A direct critique of the regime almost but not quite squeezing the life out of everything, from the author of Closely Watched Trains, set during the Korean War.

“For those who savour whimsy” (Time Out Film Guide).

The basis of the construction is Menzel’s Kafka technique, a plainclothesman on either side of a man on his hind legs, various discombobulated marriages, a view from the shaft.

 

Slavnosti Snĕženek

Ernie Kovacs opens the bill, evening ride along rural houses, each playing a television set or record player, maybe a radio, emitting adventures and romances.

The hunting of the wild boar is the substance of the film, shot right in the village classroom after a merry pursuit, claimed by two villages, served up to both at an inn, they fight drunkenly, a man dies on the road in a separate accident whilst bringing in the tripe soup he’s cooked at home.

“How fine this place would be,” says an apple-grower drowsing amongst his harvest, “without these wasps” (later, “if I weren’t here”).

Canby of the New York Times saw no especial significance in any of this “bucolic reverie”, nor did he recognize the village policeman from Jewison’s Fiddler on the Roof.

In English, The Snowdrop Festival.

 

My Sweet Little Village

The only thing worse than village life in the workers’ state is a disaffection that sends the village idiot to Prague on a pretext so a Prague bigwig can take over and make over his village house.

The compositional elements are recognizable from Closely Watched Trains. Menzel filming in color, beautifully.

The idiot’s house is a favorite trysting-place, he can so easily be induced to watch a whole Romanian film at the local kino, if given a free ticket.

A truck-driver’s wife and a village clerk of dairy livestock, a schoolteacher and an itinerant painter, share the bed at different times under a photograph of the idiot’s parents.

One lives below a graveyard, beer and braless girls are a consolation. In bourgeois societies, money is everything, television says.

In Prague there are fifty-seven movie theaters, not just one, the bigwig tells the idiot as an inducement to leave the house where he was born.

The village doctor rhapsodizes on the cooperative farming landscape and crashes into it with his car, regularly.

Another truck-driver has the idiot for his right-hand man, after five years it’s not working out, the idiot prefers Prague to a job with his driver’s cuckolded colleague, an irascible man.

The schoolteacher has a young admirer who tries to kill himself over her affair.

The doctor has that sage advice from Fellini, you don’t like the town, the sea or the mountains, go fuck yourself.

Rock ‘n roll headphones pin the idiot’s ears back, his grin is something else again. The brand-new flat in Prague has a flush toilet and all the latest amenities, though the shower’s not working yet. The idiot raises pigeons, there’s plenty in the Old Town Square, he’s told.

A combine harvester runs over a villager, impressing his form in the soil. The joke is that one might pour plaster in and have him perfectly, no-one enjoys this more than the villager.

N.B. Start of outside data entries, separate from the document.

Computed values

According to r2SCAN+rVV10, Sr9In2As6Te3 (Aem2, #39) has a formation energy of -1.42 eV per atom.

Simulation summary

Mg2Au3Sb (P-3m1) / r²SCAN+SOC / E_f -0.34 eV/atom
MgNiPdAl (I4/mmm) / HSE / computed VBM–CBM gap 0.00 eV
AlB5P5As (Pm), +2% uniaxial strain along [010] / HSE / computed VBM–CBM gap 0.82 eV
B4NAs2Sb (I-42m), at 0.5 GPa / EV93 / ε∞ (isotropic average) 10.82 / orientationally averaged refractive index in the long-wavelength limit 3.290
Cd2HgS2Te (Imm2), -1.5% biaxial strain in the (010) plane / HSE / unit-cell parameter a 4.269 Å / lattice constant b 13.16 Å / c-axis length 6.000 Å / mass density 6.079 g cm⁻³ / nearest-neighbor distance averaged over all atoms 2.588 Å / d_min(Hg–first shell) 2.576 Å
TaSi2C3 (P3m1), -1% uniaxial strain along [0001] / HSEsol (remark: without LO-TO splitting) / highest phonon wavenumber at q = 0 (without LO–TO splitting) 840 cm-1
CaC4Se4 (I4_1/amd) / r²SCAN+D3(BJ) (remark: doubtful) / directionally averaged hole effective mass (harmonic mean) 1.215 m₀
WPt3 (P6_3/mmc) / r²SCAN / E_f -0.22 eV/atom
In5P2Bi3 (I-4m2) / r²SCAN / lowest zone-center optical phonon frequency (negative if imaginary) 21.21 cm-1
Sc2InGaN4 (Amm2), -3.6% uniaxial strain along [100] / r²SCAN / unit-cell parameter a 3.294 Å / lattice constant b 6.842 Å / c-axis length 9.798 Å / mass density 4.971 g cm⁻³ / nearest-neighbor distance averaged over all atoms 2.032 Å / d_min(N–first shell) 1.990 Å
S (Cmme) / r²SCAN+D3(BJ) / lowest zone-center optical phonon frequency (negative if imaginary) 65.56 cm-1
InAl3N4 (Pm), -2% biaxial strain in the (010) plane / MGGAC / computed VBM–CBM gap 3.21 eV
In6GaAlAs8 (R3m) / GGA-PBEsol / elastic stiffness constant C44 25.45 GPa / Hill-averaged Poisson ratio 0.289 / empirically predicted hardness HV 4.336 GPa / vL (polycrystal) 4.245 km/s / transverse elastic wave velocity in the polycrystal 2.314 km/s / θD from the mean sound velocity 256.8 K
BeCuAs (R-3m), on the lattice of BeCuP / HSE / computed VBM–CBM gap 0.98 eV
hexagonal Pd2Ge / MS-B86bl / density of states within about 0.2 eV of the Fermi energy 0.210 states/eV per atom
RaAuOF (P4/nmm) / DFT-LDA / V/N 17.1 Å^3/atom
Formula, Symmetry, Functional, Result
Y3Sc3IrSi2, P-62m, r2SCAN, "volume dependence of the magnetic moment, ∂ln m/∂ln V 0.68; inverse volume compressibility 85.4 GPa"
Na2Au2SeS, Amm2, r2SCAN, electron effective mass 0.51 m_e
C₈H₇F₃O₆PbS, P1̄, HSE06, calculated E_gap 3.3 eV
wurtz-kesterite Ag₂CdSnS₄, -, r2SCAN+rVV10, K/μ 4.69; longitudinal wave speed cL 3.93 km/s; transverse sound velocity 1.60 km/s; average elastic wave velocity vm 1.81 km/s; Debye temperature θD 186 K; minimum phonon thermal conductivity 0.47 W/(m K)
Sr₂Cu₄BiAs₃, P4̄m2, r2SCAN, reflectance dip wavelength 630 nm; reflectance at the dip minimum 29 %
Sr₂Pd₂Sb, C2/c, r2SCAN+rVV10, interband imaginary permittivity ε″ at 0.5 eV 44; interband imaginary permittivity ε″ at 0.75 eV 20; interband imaginary permittivity ε″ at 1 eV 14; interband imaginary permittivity ε″ at 1.25 eV 22; interband imaginary permittivity ε″ at 1.5 eV 19; interband imaginary permittivity ε″ at 2 eV 13
MgIn6Br8, R-3, r2SCAN+rVV10, atomic volume 33 Å³ per atom
Y₂InN, Cmcm, r2SCAN, D(EF) 0.31 per eV per atom
La₂Au₃GaGe₄, P4̄m2, r2SCAN, dNN(Au–Ge) 2.50 angstrom; dNN(Ga–Ge) 2.63 angstrom; dNN(La–Ge) 3.40 angstrom
La₃Rh₂Ge₄, C2/m, r2SCAN, atomic volume 23 Å³ per atom
C₁₂H₁₀CdN₆O₃, P1̄, r2SCAN+rVV10, Vzz at the Cd nucleus -4.58 ×10²¹ V/m²; (Vxx − Vyy)/Vzz at the Cd site 0.37
Ca₂MnPd₃As₄, P4̄m2, r2SCAN, avg. Bader charge (Ca) 1.46 e; avg. Bader charge (Mn) 0.82 e; avg. Bader charge (Pd) -0.52 e; avg. Bader charge (As) -0.55 e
DFT results

| crystal | case | theory | remark | result |
|---|---|---|---|---|
| gaseous CCl2Br | name: bromodichloromethyl radical | CCSD(T)//ωB97X-D3(BJ) | - | adiabatic ionization potential 7.98 eV |
| decomposition of the PH adsorbate to H and P adatoms on mixed Al/Ir-terminated IrAl(110) | - | rev-vdW-DF2 | the saddle is mainly another motion than the bond's breaking | r(P···H) of the scissile bond in the transition structure 1.46 Å; rigid-slab imaginary frequency at the first-order saddle point, given as a positive number 439 cm-1; q_Bader(ads) at the TS -0.42 e; ΔZPE‡ (forward) -0.04 eV |
| loss of one H atom from adsorbed CHCCH to the Mo(111) surface, leaving CHCC* and H* | - | optB88-vdW//rev-vdW-DF2 | the same calculation in rev-vdW-DF2 missed its lab check | reaction barrier measured from the adsorbed reactant 0.73 eV |
| m-hafnium oxide | As incorporated on the O sublattice, on the O site with 3 Hf neighbours at a mean 2.08 Å, net spin 1 μB at charge 0 and 0 μB at charge -1 | DD-r2SCAN | one charge is never the lowest (negative U); the host also self-traps holes; such values missed their lab check | vertical emission energy for radiative capture of a hole by the defect in charge state -1 3.00 eV; vertical excitation energy from the VBM to the defect level, initial charge state 0 4.92 eV |
| Ru (0001), bare | reaction SiMe2(nBu)(NMe2) → SiMe2(nBu)* + NMe2* (SiMe2(nBu)(NMe2) = butyl(dimethylamino)dimethylsilane), 1.01 nm² cell | rev-vdW-DF2//r2SCAN+rVV10 | not checked against measurements | reaction energy to the adsorbed products relative to the separated reactants (annealed surface) -1.93 eV |
| α-cristobalite SiO2(101) with 4.9 single silanols per nm² | reaction Si-O-H* + HfCl4 → Si-O-HfCl3* + HCl (next cycle's ligand exchange; following O-H* + SiCl4 → O-SiCl3* + HCl and then O-SiCl3* + H2O → O-SiCl2(OH)* + HCl and then O-SiCl2(OH)* + H2O → O-SiCl(OH)2* + HCl and then O-SiCl(OH)2* + H2O → O-Si(OH)3* + HCl; the grafted Si is bonded to one O of the surface), 1.63 nm² cell | HSE06-D3(BJ)//r2SCAN+rVV10 | not checked against measurements | adsorption energy prior to reaction, negative for binding -1.53 eV; energy of reaction between isolated reactants and isolated products -0.64 eV; reaction energy to the adsorbed product state, referenced to the separated reactants, before desorption -0.94 eV; energy needed to release the adsorbed product into the gas phase 0.30 eV |
| the aqueous cleavage of the Si-C bond of SiF3-CH3 (a cluster model of a low-k organosilicate) by HF | no further explicit waters, etchant at 1 mol/L, direct path with no adduct | ωB97M-V/C-PCM//B3LYP-D4 | this method missed its lab check | activation free energy at 25 °C (largest rise from the reactants or any earlier minimum) 177.4 kJ/mol; log10 of the per-bond transition state theory rate in s⁻¹ at 25 °C in 1 M etchant -18.3 |
| OH/H-terminated Si(100)-(2×1) (one of each per dimer, all OH on the same side of the dimer row) | reaction O-H* + HfCl4 → O-HfCl3* + HCl, 1.18 nm² cell | r2SCAN+rVV10 | this method missed its lab check on barriers | barrier height measured from the adsorbed state 0.68 eV; ΔETS (vs. separated reactants) -0.57 eV |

Simulation summary

PET-MAD-S 1.6 (machine-learned potential) predicts that SnMg₃Se₂Te₂ in No. 160 has a lowest zone-center optical phonon frequency (negative if imaginary) of 50.65 cm^-1.
DFT-PBEsol gives In₃VTi₄ in No. 139 a lowest zone-center optical phonon frequency (negative if imaginary) of 96.47 cm^-1.
PET-OMat-S+D3(BJ) (machine-learned potential) predicts that Al₃GaInSb₅ in No. 8 has a K0 of 50 GPa.
SevenNet-l3i5+D3(BJ) (machine-learned potential) predicts that AuFeIBr3 in P1 (remark: doubtful: it relaxed to a cell whose proportions differ from the given one's by over 8%) has a Hill-averaged shear modulus GH of 5.00 GPa, a modulus of elasticity (Hill average) of 13.06 GPa, a highest Γ-point phonon frequency of the simulation cell of 288.9 cm^-1, a Voigt-Reuss-Hill Poisson ratio ν_VRH of 0.306, an aggregate compressional wave velocity VP of 1.754 km s⁻¹ and a vt (polycrystal) of 0.928 km s⁻¹.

First-principles data

## bare W(110), methoxo(methyl)bis(methylcyclopentadienyl)hafnium adsorbed, 1.13 nm² cell
optB88-vdW//r2SCAN+rVV10 results
remark: not checked against measurements; crowded by its periodic images; the adsorbed molecule has a nearly broken bond
molecular ΔE_ads (negative for binding): -2.43 eV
{"compound": "tetragonal Hf₄IrAs", "space_group": "P4/mcc", "method": "r2SCAN", "density of states within about 0.4 eV of the Fermi energy [states/eV per atom]": 0.771}
{"compound": "cubic ZrNiCu₄", "space_group": "F-43m", "system": "substitutional vanadium impurity at the zirconium site, doped with 25% vanadium", "method": "PBEsol", "density of states within about 0.4 eV of the Fermi energy [states/eV per atom]": 0.556}
{"compound": "tetragonal SrLa₄Te₅", "space_group": "I4/mmm", "system": "neutral missing tellurium atom (next to 5 La and 1 Sr), supercell of 30 atoms", "method": "PBEsol", "density of states within about 0.4 eV of the Fermi energy [states/eV per atom]": 0.689}
{"compound": "NbPt12Zn3", "space_group": "P4/mmm", "system": "Co substituting for Pt (site 2 of 5), 1 in 24", "method": "r²SCAN+rVV10", "density of states within about 0.4 eV of the Fermi energy [states/eV per atom]": 0.614, "spin polarization near the Fermi level [%]": -1.34, "net spin magnetisation per cell [μ_B]": 3.123, "maximum local spin moment [μ_B]": 2.261}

Computed values

## tetragonal Ag2GaBO4(100) surface (#82), 4.8 Å film
HSE03 results
calculated band gap: 2.05 eV

## monoclinic zirconium trisulphide (#11)
HSE06+D3(BJ) results
calculated band gap: 1.90 eV
observed: optical gap 2.17 eV (monoclinic, single crystal, optical transmission)

## tetragonal SrZnSb2(100) surface (#139), 8.7 Å film
HISS results
calculated band gap: 0.33 eV

## Ta2Pd4Au3 (C2/m), (100) surface, 8.4 Å film
PBEsol results
calculated band gap: 0.00 eV

## CuAl5 (P4/mmm), (101) surface, 8.2 Å film
HSE06 results
calculated band gap: 0.00 eV

## monoclinic Ca3Ni2Ga3 (#12)
HSE06 results
calculated band gap: 0.00 eV

## BaAu4As2, (100) film, about 12 Å thick (on the ordered crystal's own axes)
PBEsol results
calculated band gap: 0.00 eV

## Ta10W (C2/m), (100) surface, 17.5 Å film
HSE06 results
calculated band gap: 0.00 eV

## Au4Li2Pd (Immm)
v2-sregTM results
calculated band gap: 0.00 eV

## RhPt3 (I4/mmm), (100) surface, 7.8 Å film
HSE06 results
calculated band gap: 0.00 eV

## B3 beryllium sulphide
r2SCAN results
calculated band gap: 3.59 eV
observed: band gap 5.5 eV

## rhombohedral PbSnSe2 (#160), freestanding sheet, 3 layers
HSE06 results
calculated band gap: 0.00 eV

## trigonal Ca2PbI6 (#162)
HISS+SOC results
calculated band gap: 3.41 eV

## tetragonal Pd3Cu2(101) surface (#123), 10.8 Å film
HSE06 results
calculated band gap: 0.00 eV

## orthorhombic K2Au4AsPSe8 (#16)
LDA results
calculated band gap: 0.55 eV

## orthorhombic potassium manganate(VII) (#62), (001) surface, 3.7 Å film
HSE06 results
calculated band gap: 3.72 eV

## V4N5 (I4/m)
r2SCAN results
calculated band gap: 0.00 eV

## Rb4SiO4 (P-1)
HSE06@PBE results
calculated band gap: 4.28 eV

## Mn2Ga5 (P4/mbm), (100) surface, 8.7 Å film
HSE06 results
calculated band gap: 0.00 eV

## monoclinic K2CdSbH(010) surface (#11), 9.6 Å film
rMS-RPBEl results
calculated band gap: 1.60 eV

## tetragonal InGa2As2Sb (#119)
r²SCAN+SOC results
calculated band gap: 0.00 eV

## ZrPd2In, film with its surfaces parallel to the (110) planes, about 7 Å thick, with Pb for the outermost In
HSE06 results
calculated band gap: 0.00 eV

## orthorhombic La2CdZnSbPO2 (#24)
HSE12s results
calculated band gap: 1.43 eV

## trigonal PtSnMoS6 (#149)
LDA (VWN) results
calculated band gap: 0.28 eV

## orthorhombic La2InGe (#38)
HSE06 results
calculated band gap: 0.00 eV

## orthorhombic BaCaCdPAs (#36)
HSE12s results
calculated band gap: 1.47 eV

## monoclinic In5Ga3P4As4 (#8)
HSE06 results
calculated band gap: 1.04 eV

## rhombohedral Hf3S2SeTe3 (#146), freestanding sheet, 4 layers
mBEEF results
remark: doubtful: the gap is so narrow that the bands may be crossed or inverted
calculated band gap: 0.11 eV

## NbS2 (R3m), sheet, 1 layer
HSE06+D3(BJ) results
calculated band gap: 0.00 eV
observed: bulk NbS2 (2H, P63/mmc): band gap 0 eV (a metal, no gap)

## orthorhombic Ru3NiAl6(010) surface (#38), 6.5 Å film
HSE06 results
calculated band gap: 0.00 eV

## orthorhombic Ag2S3(010) surface (#43), 12.3 Å film
HSE06 results
calculated band gap: 2.40 eV

## MnPt2Al, film with its surfaces parallel to the (110) planes, about 12 Å thick
LDA results
remark: not the ground state
calculated band gap: 0.00 eV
Simulation summary

Q: What does r2SCAN+rVV10 with HSE06 band edges give for S on F's site in VOF3 [P21/c] (site 4e at 0.15 0.64 0.05)?
A: The zero-phonon line for hole capture in charge state -1 is 4.95 eV, the relaxation energy E_rel (hole capture, initial charge -1) is 1.06 eV, the mean energy of the phonons coupled to hole capture by a centre of charge -1 is 44 meV, the classical barrier for nonradiative hole capture in charge state -1 is 3.56 eV, the luminescence band maximum for radiative capture of a hole by the defect with charge -1 is 3.89 eV and the free-to-bound emission linewidth at 300 K (hole capture in charge state -1) is 0.61 eV.

Q: What does r2SCAN with HSE06 band edges give for the Va_F defect in F6 Rh1 Sc1 [R-3]?
A: The no-phonon line energy for electron trapping by the defect in charge state +1 is 2.69 eV, the lattice reorganization energy λ (e⁻ capture, initial q = +1) is 1.26 eV, the average phonon energy ⟨ħω⟩ for electron trapping at a defect of charge +1 is 62 meV, the lower bound on the electron–phonon coupling strength (Huang–Rhys S) for electron capture at defect charge +1 is 20.4, the classical barrier height E_b for radiationless electron capture at defect charge +1 is 0.41 eV and the photoluminescence peak energy for radiative recombination of a conduction-band electron with the defect in charge state +1 is 1.43 eV.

It was the irascible colleague, drunk, at the wheel. The doctor covers for him with the authorities, to stop him beating his wife.

This is the fellow who has her time him holding his breath underwater, while he’s down her lover is up.

The latest thing is Stefan the crop-duster, who flies his own plane in, lands it along the fields, steps out cheerily and looks exactly like Lech Walesa.

These bits and pieces are all fitted together with a hundred more, for instance the agronomist who puts burnt matches back in the box until his pocket ignites.

English-speaking critics agree it’s not Closely Watched Trains, and that too is reckoned in among the film’s elements.

It all starts with a Prague weekender and his wife, exercise buffs, her ass distracts the idiot and the driver knocks down a gatepost, setting the two at odds. The weekender’s boss is the bigwig, the driver’s had enough of the idiot, “as soon as the harvest’s over...”

Czech rock ‘n roll drowns out a red cabbage recipe at the village inn, which is nearly the point of Stoppard’s play on the subject.